About Me

grad student. computer science. theory. from new jersey. been here 1.25 years.

Friday, April 4, 2008

privacy

this semester i'm TAing computer science 320. nice fun class. students write papers about stuff like privacy, and debate all these important technology related topics like net neutrality and then write a paper at the end.

i must confess, i didnt think privacy was such a big deal. but thats just because i take it for granted.

after you read 30 papers on it, your mind might change too.

but i shouldnt. as an american, i know that bush and the NSA are spying on all network traffic (voice and data). do a web search for mark klein, the geek at ATT who blew the whistle that all their data was re-routed through a secure NSA room, in their building. this kicked off a huge political firestorm, and is a all a big mess. of course, bush is at the heart of it, doing exactly the wrong thing. he should be impeached for this alone.

surely theres not someone listening to my calls or reading my emails, but there's a good chance, that they are being data mined. the technology and algorithms exist. so in a sense, i am being spied on, or at the least may be being spied on. all of course, without a warrant, which is mandated by our constitution.

consider a few facts.............

if you want to talk to your friends and families, you're using one of a few big companies to talk to them. google, verizon, telus, shaw, att. thats a serious vulnerability.

the amount that google knows about me is unreal. (this is a google blog). they have all my email conversations, every one of them. my love letters, all the goofiest things i've ever written about, etc. they also have saved my search history for the past 2 years, if not longer. they know more about me than i know about me. if stalin had access to this kind of information there wouldnt be anyone alive in russia besides stalin himself. this is better than what big brother had in 1984. don't think for a minute that the gov't wouldnt hack them, or that the chinese or whomever else hasn't already. now they want us to put our health records online. yippee!
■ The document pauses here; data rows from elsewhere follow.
Laboratory data

When Al2O3 (approximate value) is measured, the melting point is 2320 K.

When InP (F-43m) is measured, the melting point is 1345 K.

Researchers measured H2 (solid, normal hydrogen, triple point) and found that its melting point is 13.93 K.

When NaClO3 is measured, the melting point is 528 K.

When Hg5Ga2Te8 is measured, the melting point is 970 K.

Researchers measured Mg2SiO4 (approximate) and found that its melting point is 2155 K.

Researchers measured PbSiO3 and found that its melting point is 1040 K.

When P4O10 (I, triple point, 570 mm Hg) is measured, the melting point is 845 K.

When WOF4 is measured, the melting point is 377.8 K.

When InSb (fcc) is measured, the melting point is 800 K.

Researchers measured PbSe and found that its melting point is 1335 K.

When InP is measured, the melting point is 1327 K.

Researchers measured SnGeS3 (incongruent) and found that its melting point is 880 K.

Researchers measured CaI2 (hexagonal) and found that its melting point is 1052 K.

When V is measured, the melting point is 2160 K.

Researchers measured Ti2P and found that its melting point is 2193 K.

Researchers measured NbBe12 and found that its melting point is 1961 K.

Researchers measured SrK2P4O12 (congruent) and found that its melting point is 977 K.

Researchers measured K and found that its melting point is 340 K.

When MgSiO3 (enstatite) is measured, the melting point is 1840 K.

When Sn is measured, the melting point is 506 K.

Researchers measured ZnTe (F-43m, zincblende) and found that its melting point is 1563 K.

Researchers measured SiCl4 (triple point) and found that its melting point is 205.5 K.

When Li(NH3)4 (extrapolated to zero pressure) is measured, the melting point is 88.5 K.

Researchers measured WF6 (bcc) and found that its melting point is 275.2 K.

Researchers measured Au (approximate) and found that its melting point is 1339 K.

When Mg is measured, the melting point is 926 K.

When CaB6 (cubic) is measured, the melting point is 2508 K.

When CuGe2P3 (F-43m, E1, F-43m) is measured, the melting point is 1113 K.

Researchers measured NbSi2 and found that its melting point is 2223 K.

When Pb2Li(PO3)5 (congruent) is measured, the melting point is 893 K.

Researchers measured Nb2C (incongruent (peritectic)) and found that its melting point is 3363 K.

but it doesnt make sense for these companies to sell us down the river, it would ruin their reputation, could put them out of business, they won't do it. (really they already are, they're all doing it) sure, companies are so rational and responsible. consider enron and all the companies that fell around them due to deep conspiratorial accounting fraud. consider the current meltdown over these stupid mortgages. just consider wall street for a second, and their game of heads i win, tails you lose. the money runners over there, have lots to gain by taking big risks, millions and millions of dollars, and nothing to lose save their job. but they already have millions of dollars and can go across the street and get another job. the incentive over there is to do risky and nutty things, WITH OTHER PEOPLES MONEY. and then if they mess up, the gov't bails them out. why do we assume all this rationality and reasonableness? the free-marketers tell us the market will disincentivize this behavior, but it happens all the time, and in the case of wall street, the market is incentivizing it. we need laws to stop it.

here's another one, the chinese won't sell our debt, it doesnt make sense. but the chinese gov't isnt transparent. iran won't use a nuke (if they get/have one). but the iranian gov't isnt transparent, literally iranians aren't even sure who's actually running it. these gov'ts do nutty things all the time. why assume so much rationality?

similarly, these companies which we trust so much are non-transparent and do nutty and stupid things all the time. why all the trust?